Take the positive root alone.

  $t=1.71\text{ s}$

The ball is in flight for 1.71 s. During this time, the ball travels a horizontal distance $\Delta x$, from the position $x_0$ to a position x.

Therefore,

  $\Delta x=x-x_0$......(5)

Since point A is directly below the balcony, its x coordinate is $x_0=0\text{ m}$. No force acts on the ball in the horizontal direction, hence no acceleration acts on the ball in the horizontal direction.

Therefore, $a_x=0{\text{ m/s}}^2$.

Use equation (5) and the values of the variables in the equation (2) and calculate the value of x.

  $\begin{array}{c}\Delta x=v_{0x}t+\frac{1}{2}{a}_x{t}^2\\ x-x_0=v_{0x}t+\frac{1}{2}{a}_x{t}^2\\ x-\left(0\text{ m}\right)=\left(7.55\text{ m/s}\right)\left(1.71\text{ s}\right)+\frac{1}{2}\left(0{\text{ m/s}}^2\right){\left(1.71\text{ s}\right)}^2\\ x=12.91\text{ m}\end{array}$

The friend stands at the position $x_1$ and she needs to make a displacement of $\Delta x$ to reach the position x, with an acceleration a. She takes a time $t_1$ to cover this distance.

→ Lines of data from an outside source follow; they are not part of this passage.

r²SCAN+rVV10 gives rutile TiO2 with 2 Sc for Ti and 1 W for Ti in 8 formula units (lowest arrangement found, stress-free, space group Imm2, the ideal rutile cell's axes a ≤ b) (remark: not checked against measurements) a lattice constant a of 4.648 Å, a lattice constant b of 4.648 Å, a lattice constant c of 3.025 Å, a volume per formula unit of 32.67 Å³ and a largest deviation of a cell angle from 90° of 1.1 degrees.
LDA + Landauer transport predicts that Co impurity at the fcc Cu Σ9 (221)[1-10] symmetric tilt GB (replacing Cu, 1.3 solute atoms per nm²) (remark: the same calculation in r2SCAN missed its lab check on pure metals' clean boundaries; the solute hardly binds there; the solute's site lies off the boundary plane; what a magnetic solute adds depends strongly on the functional; may not be converged) has a specific resistance added to the clean boundary's of 0.111 fΩ m², a specific resistance of 0.352 fΩ m², a mean electron reflection probability of 28.7 % and a Landauer conductance per area of 0.8138 ×10¹⁵ S/m².
r²SCAN+rVV10 gives H2 adsorbed on Si0.5Ge0.5(100)-(2×1), with one H on each dimer atom (coverage 0.82 per nm², intact) (remark: not checked against measurements; has an imaginary mode, so may not be a minimum; one random arrangement of the alloy) an adsorption energy (negative if bound) of -0.05 eV.
harmonic transition-state theory on RPBE//rev-vdW-DF2 gives cyclo[C(CH2CH3)(SiI2)CHCHCHCH]* → cyclo[C(CH2CH3)(SiI)CHCHCHCH]* + I* on Ni/Si-terminated NiSi(111) a log10 of the forward rate constant in s⁻¹ (200 °C) of 13.0, a log10 of the forward rate constant in s⁻¹ (300 °C) of 13.1, a log10 of the forward rate constant in s⁻¹ (400 °C) of 13.1 and a log10 of the backward rate constant in s⁻¹ (300 °C, per site at unit coverages) of 7.2.
collision-limit rate theory on PW6B95-D3(BJ)//ωB97X-D3(BJ) predicts that gas-phase ligand exchange between TaF5 and TiCl4 to form TaClF4 and TiCl3F (remark: not checked against measurements; no saddle was found, and the real rate may be far lower) has a log10 of an upper bound on the rate constant in cm³ molecule⁻¹ s⁻¹ (100 °C, high-pressure limit) of -10.0, a log10 of an upper bound on the rate constant in cm³ molecule⁻¹ s⁻¹ (200 °C, high-pressure limit) of -9.8, a log10 of an upper bound on the rate constant in cm³ molecule⁻¹ s⁻¹ (300 °C, high-pressure limit) of -9.7 and a log10 of an upper bound on the rate constant in cm³ molecule⁻¹ s⁻¹ (400 °C, high-pressure limit) of -9.7.
RPBE ΔSCF on r²SCAN+rVV10 geometries predicts that a surface O atom (bonded to 3 Mo, and to Mo of the adsorbate; 0.1 Å above the adsorbate-free surface's top heavy atom; one of 2 alike) beside reacted MoCl5 (split into Cl4Mo (on Mo and O) and Cl (on Mo)) on Mo(110), with half a layer of O in threefold hollows (2×1) (coverage 0.89 per nm²) (remark: its lab check passed, but had no case like this; other products may be lower) has a core-level O 1s binding energy (from the Fermi level, calibrated to one measured line) of 530.67 eV.
harmonic transition-state theory on rev-vdW-DF2 gives the elementary step SiCl3N(CH3)2* + * → N(CH3)2* + SiCl3* on Si-terminated Mo5Si3(110) (remark: this method missed its lab check on barriers; only an estimate, as no saddle converged; further bonds break past the saddle) a log10 of the forward rate constant in s⁻¹ (200 °C) of 5.5, a log10 of the forward rate constant in s⁻¹ (300 °C) of 6.5, a log10 of the forward rate constant in s⁻¹ (400 °C) of 7.2, a log10 of the backward rate constant in s⁻¹ (300 °C, per site at unit coverages) of -4.2 and a log10 of the reaction probability per collision from the gas (300 °C) of -6.3.
rev-vdW-DF2 predicts that CHNHC* → CHNC* + H* on Ir(111) (remark: this method missed its lab check) has an activation barrier from the adsorbed reactant of 1.38 eV.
GAM predicts that an AlGa$_2$Mn$_3$(100) slab [Cmmm, orthorhombic] (7.6 Å film) has a largest single-site spin moment (m$_{max}$) of 3.803 μ_B.

rVV10 predicts that an ultrathin sheet of Bi$_2$SSb$_2$Te$_5$ [P2/m, monoclinic] (2 layers) has an electron effective mass m* of 0.09 mₑ.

- Si3GeS4Se4 [P1]: LDA (remark: doubtful: it includes the strain energy of another functional's geometry) formation enthalpy -0.48 eV/atom
- Be3ZnTe4 [P-43m]: optPBE-vdW formation enthalpy -0.40 eV/atom
- YIr4Ga6 [I-42m]: HSE (remark: doubtful: it includes the strain energy of another functional's geometry) formation enthalpy -0.63 eV/atom
- CsRb2I3Br6 [C2/m]: GGA-PBEsol formation enthalpy -1.14 eV/atom
- HfPd4Zn5 [P4/mmm]: PET-MAD-S 1.6 (machine-learned potential) formation enthalpy -0.51 eV/atom
- Sc5Sb4Se [I4/m]: r²SCAN formation enthalpy -1.27 eV/atom
- Ta3Mo [P2_1/m]: PET-OMAD-S (machine-learned potential) formation enthalpy -0.11 eV/atom
- CaSc4Pd5 [P4/mmm]: LDA (remark: doubtful: it includes the strain energy of another functional's geometry) formation enthalpy -0.89 eV/atom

The horizontal displacement the friend needs to make is given by,

  $\Delta x=x-x_1$

In equation (3), substitute the known values of the variables and calculate the time $t_1$ she takes to cover the distance.

  $\begin{array}{c}\Delta x=u_0{t}_1+\frac{1}{2}a{t}_1^2\\ x-x_1=u_0{t}_1+\frac{1}{2}a{t}_1^2\\ \left(12.91\text{ m}\right)-\left(11.0\text{ m}\right)=\left(0\text{ m/s}\right)t_1+\frac{1}{2}\left(1.80{\text{ m/s}}^2\right)t_1^2\end{array}$

Simplify the expression and solve for $t_1$.

  $\begin{array}{c}{t}_1=\sqrt{\frac{2\left(1.91\text{ m}\right)}{1.80{\text{ m/s}}^2}}\\ =1.46\text{ s}\end{array}$

The ball takes a time $t=1.71\text{ s}$ to reach point D and the friend needs a time of $t_1=1.46\text{ s}$ to reach the point C. Therefore, she needs to start at a time $\Delta t=t-t_1$ after the ball is released so that she would be able to catch the ball.

Calculate the time $\Delta t$.

  $\begin{array}{c}\Delta t=t-t_1\\ =\left(1.71\text{ s}\right)-\left(1.46\text{ s}\right)\\ =0.25\text{ s}\end{array}$

Conclusion:

Thus, the friend has to wait for 0.25 s after the ball is released and then start running so as to catch the ball at the height of 1.00 m above the floor.